THE DUCK OF RICHMOND AND GORDON

said, that might be so; but how far did the Commissioners go back? Another matter of importance was that of deterioration, and he should like to know what were considered deteriorations by the Commissioners, and the manner in which they were taken into account. He confessed that if he unfortunately stood in the position of the Irish landlord, he should not like to have his rents fixed without knowing the principles which guided the Commissioners. He should doubt very much the justice of having his property handed over to two Commissioners, and should require and expect to have some more accurate information as to the manner in which the rents were fixed than had been given on the present occasion.

EARL GRANVILLE

said, he did not quite understand what the noble Duke and the noble Marquess were aiming at. Did they wish to amend the Act in order to define what noble Lords on either side of the House found so difficult to define last year, or did they wish that the Executive Government should give instructions to the Commissioners? But that was a matter which the Government were not empowered to do by the Act, and which it was not the least incumbent upon the Commissioners to receive.

EARL FORTESCUE

said, he thought it was incumbent on the Government to give their Lordships' House some more information than they had vouchsafed as to the method in which the Land Commissioners had arrived at the re- ductions which they had made in rents. The system of administering the Land Act adopted by the Commissioners threw the greatest possible impediment in the way of amicable arrangements being entered into between landlords and tenants in Ireland. Landlords had suffered for the good which they had done in making improvements. Reductions had been made from nearly all existing rents, but the Commissioners had not put down what they were separately.
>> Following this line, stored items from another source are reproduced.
Output of a DFT surrogate for materials that may not exist (not calculations):

We ran ML-r2SCAN+rVV10 on tetragonal C<sub>10</sub>H<sub>8</sub>CdN<sub>2</sub>O<sub>4</sub>S (space group P-42<sub>1</sub>m) and found that its electron band mass is 7 m_e.
We ran ML-r2SCAN meta-GGA on a-HfO<sub>2</sub> covered by largely disordered LaNi (remark: a learned potential made the glass) and found that its unrelaxed work of separation is 3.4 J/m².
When the (101) surface of Al2GeTe (space group I41/acd) is calculated with ML-r2SCAN meta-GGA, the valence band maximum below the vacuum level is 4.8 eV.
When Ho2SnBr2 (space group R-3m) is calculated with ML-DD-RSH-CAM (remark: 4f levels left out), the estimated band gap is 0.5 eV.
When RhSi(110) covered by Os(0001) is calculated with ML-r2SCAN+rVV10 (remark: this method failed a lab check), the separation work is 4.0 J/m².
We ran ML-HSE06 hybrid DFT on tetragonal Zn<sub>2</sub>CdF<sub>6</sub> (space group P4<sub>2</sub>/mnm) and found that its high-frequency dielectric constant is 2.3.
We ran ML-r2SCAN meta-GGA on monoclinic ZnNb<sub>2</sub>Hf<sub>2</sub>Cs<sub>2</sub>O<sub>11</sub> (space group C2/m) and found that its elastic shear modulus is 32 GPa.
We ran ML-r2SCAN+rVV10 with HSE06 band edges on LaPO<sub>4</sub>(001) covered by Re(0001) and found that its Schottky barrier Φ<sub>n</sub> is 3.1 eV.
We ran ML-r2SCAN+rVV10 on a triclinic Ta<sub>2</sub>InBiO<sub>8</sub>(10-1) slab (space group P-1) and found that its valence band maximum below the vacuum level is 6.6 eV.
We ran ML-r2SCAN+rVV10 on tetragonal YSi<sub>2</sub>(001) deposited on CaF<sub>2</sub>(110) (remark: this method failed a lab check) and found that its ideal work of separation (W<sub>sep</sub>) is 0.5 J/m².
When ML PtSe<sub>2</sub> on a Rh(111) electrode is calculated with ML-r2SCAN+rVV10, the unrelaxed work of separation W<sub>sep</sub> is 1.8 J/m².
When orthorhombic Zr<sub>2</sub>GaCu<sub>2</sub>LiO<sub>8</sub> (space group Imm2) is calculated with ML-r2SCAN+U, with HSE06's ε∞, the static dielectric constant κ is 19.
When orthorhombic Ir<sub>3</sub>Sn<sub>5</sub>Zn<sub>3</sub>Ta<sub>2</sub>Gd (space group Cmc2<sub>1</sub>) is calculated with ML-r2SCAN meta-GGA, the bulk modulus is 130 GPa.
When an orthorhombic Ta<sub>2</sub>Sr<sub>2</sub>O<sub>7</sub>(100) slab (space group Cmcm) (from the bulk band edges) is calculated with ML-r2SCAN meta-GGA, the valence band maximum below the vacuum level is 5.5 eV.
When a cubic MnSe<sub>2</sub>(111) slab (space group Pa-3) is calculated with ML-r2SCAN meta-GGA, the valence band maximum below the vacuum level is 5.4 eV.
When orthorhombic La<sub>2</sub>Sr<sub>2</sub>Ge<sub>3</sub> (space group Cmcm) is calculated with ML-r2SCAN meta-GGA, the elastic shear modulus is 30 GPa.
When Ag3TlS2 (space group R32) is calculated with ML-r2SCAN meta-GGA, the static dielectric constant κ is 21.
We ran ML-HSE06 hybrid DFT on monoclinic Al<sub>2</sub>BeGeN<sub>4</sub> (space group Pc) and found that its formation energy per atom is -1.1 eV atom⁻¹.
We ran ML-r2SCAN meta-GGA on orthorhombic Ti<sub>4</sub>CoI<sub>3</sub> (space group Amm2) and found that its bulk modulus is 26 GPa.
When monoclinic Nb<sub>3</sub>BiGd<sub>12</sub>O<sub>28</sub> (space group P2<sub>1</sub>) is calculated with ML-r2SCAN meta-GGA, the valence-band hole effective mass is 8 m_e.
We ran ML-HSE06 hybrid DFT on triclinic Lu<sub>31</sub>CaLiO<sub>46</sub> (space group P1) and found that its high-frequency dielectric constant is 3.9.
We ran ML-r2SCAN+rVV10 on monoclinic Mn<sub>2</sub>H<sub>6</sub>N<sub>4</sub>Ir (space group P2<sub>1</sub>/c) (remark: without LO-TO splitting) and found that its highest Γ-point phonon frequency is 3271 1/cm.
When La4GeSe3 (space group I4/mmm) is calculated with ML-r2SCAN meta-GGA, the estimated band gap is 0.0 eV.
When an Al substitutional on Ti in monoclinic TiHfO<sub>4</sub> (space group P2/c) is calculated with ML-r2SCAN with HSE06 band edges (remark: further charges may be stable), the E(0/-1) - E<sub>VBM</sub> is 1.0 eV.
We ran ML-r2SCAN meta-GGA on Ni<sub>0.6</sub>Ir<sub>0.31</sub>Y<sub>0.09</sub> glass (remark: a learned potential made the glass) and found that its ρ is 12.9 g cm⁻³.
We ran ML-r2SCAN+rVV10 with HSE06 band edges on ML PtSe<sub>2</sub> on a HfSiS electrode (remark: this method failed a lab check) and found that its Schottky barrier Φ<sub>n</sub> is 0.8 eV.
When an orthorhombic Ni<sub>2</sub>Tc<sub>7</sub>Sr<sub>4</sub>Ge<sub>6</sub>(110) slab (space group Cmcm) is calculated with ML-r2SCAN meta-GGA, the workfunction is 3.1 eV.
When a-ZrO<sub>2</sub> covered by Nb<sub>3</sub>Sb is calculated with ML-r2SCAN meta-GGA (remark: a learned potential made the glass; this method failed a lab check), the effective work function of the metal on the dielectric is 4.1 eV.
We ran ML-r2SCAN meta-GGA on a monoclinic GaIrS(001) slab (space group P2<sub>1</sub>/c) and found that its E<sub>surf</sub> is 1.2 J/m².
When Sr2AgSi3 (space group Fmmm) is calculated with ML-r2SCAN meta-GGA, the intrinsic resistivity at 300 K is 57 μΩ-cm.
When orthorhombic CoLa<sub>4</sub>O<sub>8</sub> (space group Cmmm) is calculated with ML-r2SCAN+U, the estimated band gap is 1.4 eV.
We ran ML-HSE06 hybrid DFT on a Mg substitutional on Y in tetragonal YPS<sub>4</sub> (space group I4<sub>1</sub>/acd) (remark: further charges may be stable) and found that its E(0/-1) - E<sub>VBM</sub> is 0.7 eV.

They had lumped them altogether and given decisions which practically resulted in this, that no landlord or tenant could infer what his prospects would be if they brought another case into Court, and they could not proceed out of Court. This, it was true, was an important question for landlords, but not for them only. He thought that in common justice both landlords and tenants should be told for what length of time they took into consideration the improvements made by tenants, and all the other circumstances which had induced them to reduce existing rents. He was sorry to say the anticipation which he ventured to express when the Land Bill came first before their Lordship's House last year—namely, that this measure of confiscation would not be accepted as a measure of pacification in Ireland, had, unhappily, been fulfilled. He thought the Government should afford them more information than had been given by the noble Earl.

THE EARL OF BELMORE

said, it was impossible to discover the principles on which the Commissioners had proceeded. They were entirely in the dark. He had tried to settle with a number of his own tenants out of Court; but the only basis he could go upon was to take Griffith's valuation, with a certain percentage added—as much, he thought, as the Sub-Commissioners would sanction. Notwithstanding that his agent had taken a great deal of trouble, in the majority of instances the attempt to settle had failed. Of course, the Executive Government could not order any Court to do anything; but they might have expressed a strong opinion on the subject; and he very much regretted that the noble Lord the Lord Privy Seal (Lord Carlingford) was not able to give a more satisfactory answer to the Questions of the noble Lord.

Petition ordered to lie on the Table.